* What you will do: Beginning with the first line below, please restate each line exactly, down to and including the line containing "r²SCAN+U+rVV10 predicts that".

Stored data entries
++++++++++
Simulation summary

r²SCAN gives monoclinic BaSr3Mg (C2/m) a net magnetization of 0.006 T and a P(EF) of 16 %.
r²SCAN predicts that rhombohedral Am3O3S (R-3) has a net magnetization of 1.62 T and a P(EF) of 100 %.
r²SCAN gives tetragonal Fe3Pd4Cu (P4/mmm) a net magnetization of 1.15 T and a P(EF) of -58 %.
r²SCAN gives monoclinic Ca6As2NS (P2_1/c) a net magnetization of 0.048 T and a P(EF) of 96 %.
r²SCAN predicts that Y5IrIn4 (P4/mmm) has a net magnetization of 0.010 T and a P(EF) of 4 %.
r²SCAN predicts that Pd14CuAg (Amm2) has a net magnetization of 0.23 T and a P(EF) of -56 %.
r²SCAN predicts that TlRuSbO6 (P312) has a net magnetization of 0.21 T and a P(EF) of -93 %.
r²SCAN gives FeIr8 (I4/mmm) a net magnetization of 0.17 T and a P(EF) of 17 %.
r²SCAN+U+rVV10 predicts that TlSrTiCl6 (Cc) has a net magnetization of 0.050 T.
r²SCAN predicts that tetragonal CuGa3Cr8Se16 (P-4m2) has a net magnetization of 0.50 T and a P(EF) of 77 %.
r²SCAN+rVV10 predicts that trigonal Cs2AgRuCl6 (P-3m1) has a net magnetization of 0.043 T.
r²SCAN gives Cr5Te4Se4 (C2/m) a net magnetization of 0.56 T and a P(EF) of 57 %.
r²SCAN gives cubic NbFe4Zn (F-43m) a net magnetization of 1.08 T and a P(EF) of 32 %.
r²SCAN gives trigonal CeY2N3 (P-3m1) a net magnetization of 0.082 T and a P(EF) of 56 %.
r²SCAN+U gives monoclinic K3CdPu2O9 (Cm) a net magnetization of 0.051 T.
r²SCAN predicts that triclinic La13Al2 (P-1) has a net magnetization of 0.017 T and a P(EF) of 1 %.
r²SCAN predicts that tetragonal Sr2CuIO6 (I4/m) has a net magnetization of 0.009 T and a P(EF) of -71 %.
r²SCAN gives monoclinic Ca8Ga2Al (C2/m) a net magnetization of 0.028 T and a P(EF) of 55 %.
r²SCAN+rVV10 predicts that orthorhombic Ba2GeN (Pnma) has a net magnetization of 0.042 T and a P(EF) of -20 %.
r²SCAN gives triclinic AmB2O4Cl (P-1) a net magnetization of 0.68 T.
r²SCAN gives C16 Zr2Fe a net magnetization of 0.32 T and a P(EF) of -29 %.
r²SCAN+U gives LiMg2MnO4 (I-4m2) a net magnetization of 0.65 T and a P(EF) of 100 %.
r²SCAN gives trigonal Fe5Sn (P-3m1) a net magnetization of 1.93 T and a P(EF) of -36 %.
r²SCAN predicts that rhombohedral Ac6SbO12 (R-3) has a net magnetization of 0.035 T and a P(EF) of -94 %.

Computed values

r²SCAN run on Ti2ReGa5 (P4/mmm) finished: density = 8.65 g/cm³, energy above competing phases = 71 meV/atom, cohesive energy = 4.18 eV/atom, states at Fermi level = 0.43 per eV per atom
r²SCAN run on CuZn19SnGe19N40 (P1) (remark: the magnetic order is undecided) finished: net magnetic moment = 0.0 μB per atom
HSE06+D3 run on LuMgAl3Te3S4 (P-3m1) finished: volume = 25 Å³ per atom
r2SCAN+rVV10 run on CsRbMo3Tc3Sb3Se3 (P21/m, no. 11) finished: volume = 26 Å³ per atom
the study of a defect (r2SCAN+rVV10, along one configuration coordinate) run on ZnCrO4 (I-4), P on Cr's site finished: defect's Huang-Rhys factor = 12.5
r²SCAN run on U4Zr4P7 (R3m, no. 160) finished: density = 7.95 g/cm³, energy above competing phases = 87 meV/atom, cohesive energy = 5.88 eV/atom, states at Fermi level = 0.51 per eV per atom
r²SCAN run on Au4Al3 (I4/mmm), (112) surface finished: surface energy = 0.8 J/m²
r²SCAN run on dizirconium silicide (I4/mcm, no. 140), (312) face finished: surface energy = 2.1 J/m²
r2SCAN, averaged at 300 K, over all directions run on wurtzite-kesterite Ag2ZnSiS4 finished: mean hole mass = 1.17 mₑ
r2SCAN+rVV10 run on tellurium (Pnnm, no. 58) finished: density = 5.73 g/cm³, energy above competing phases = 70 meV/atom, cohesive energy = 2.44 eV/atom [measured: Te (P3121): cohesive energy = 197 kJ/mol (atomisation energy); Te (rhombic): density = 6.24 g/cm³ (293 K)]
r²SCAN run on LiMgTiTaO6 (R3, no. 146) finished: calculated least direct gap = 4.05 eV
r2SCAN+rVV10 run on Hf2CI2 (P-3c1) finished: volume = 23 Å³ per atom
rev-vdW-DF2 run on SrNdGaO4 (Cmcm, no. 63) finished: density = 6.60 g/cm³, energy above competing phases = 28 meV/atom
r²SCAN run on LuNi (Cmcm, no. 63) finished: net magnetic moment = 0.0 μB per atom
HSE run on RbNbW2O9 (Cmm2, no. 35) finished: calculated least direct gap = 4.01 eV
linear response in r2SCAN run on HoBeSi (P-6m2, no. 187) finished: electron-phonon coupling λ in r2SCAN = 0.32
r²SCAN run on Sr3LaAl8 (Pmm2, no. 25) finished: volume = 25 Å³ per atom
r²SCAN run on L12 trinickel aluminide finished: density = 7.69 g/cm³, energy above competing phases = -34 meV/atom, cohesive energy = 4.81 eV/atom, states at Fermi level = 0.51 per eV per atom [measured: density = 7.5 g/cm³, cohesive energy = 4.62 eV per atom (L1_2)]
r²SCAN run on In8V7O28(NO4) (Cmm2, no. 35) finished: formation energy = -2.1 eV per atom
r²SCAN run on Pd3Al4Ge (R3m, no. 160) finished: shear modulus = 49 GPa, Young's modulus = 130 GPa
r2SCAN+rVV10 run on Al2Cr2O9 (P-3m1, no. 164), (0001) face finished: semilocal ionisation energy = 8.41 eV, semilocal electron affinity = 6.02 eV
r²SCAN run on Ca2As2O7 (P41212) finished: depth of the self-trapped hole's level = 2.26 eV, hole self-trapping energy = 0.89 eV, depth of the level of a hole self-trapped on O = 2.26 eV
r²SCAN run on TlSr2MoReTcO12 (P2/c) finished: volume = 16 Å³ per atom
r²SCAN run on Lu6Sc5AlO18 (Cm), (130) surface finished: surface energy = 1.2 J/m²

| Crystal | Space group | Case | Theory | Theoretical smallest direct gap [eV] | measured |
|---|---|---|---|---|---|
| Ga<sub>3</sub>NPAs(100) slab | Imm2 | thickness t = 5.5 Å | HSE06 | 0.633 | - |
++++++++++
* Answer to the problem:
Simulation summary

r²SCAN gives monoclinic BaSr3Mg (C2/m) a net magnetization of 0.006 T and a P(EF) of 16 %.
r²SCAN predicts that rhombohedral Am3O3S (R-3) has a net magnetization of 1.62 T and a P(EF) of 100 %.
r²SCAN gives tetragonal Fe3Pd4Cu (P4/mmm) a net magnetization of 1.15 T and a P(EF) of -58 %.
r²SCAN gives monoclinic Ca6As2NS (P2_1/c) a net magnetization of 0.048 T and a P(EF) of 96 %.
r²SCAN predicts that Y5IrIn4 (P4/mmm) has a net magnetization of 0.010 T and a P(EF) of 4 %.
r²SCAN predicts that Pd14CuAg (Amm2) has a net magnetization of 0.23 T and a P(EF) of -56 %.
r²SCAN predicts that TlRuSbO6 (P312) has a net magnetization of 0.21 T and a P(EF) of -93 %.
r²SCAN gives FeIr8 (I4/mmm) a net magnetization of 0.17 T and a P(EF) of 17 %.
r²SCAN+U+rVV10 predicts that TlSrTiCl6 (Cc) has a net magnetization of 0.050 T.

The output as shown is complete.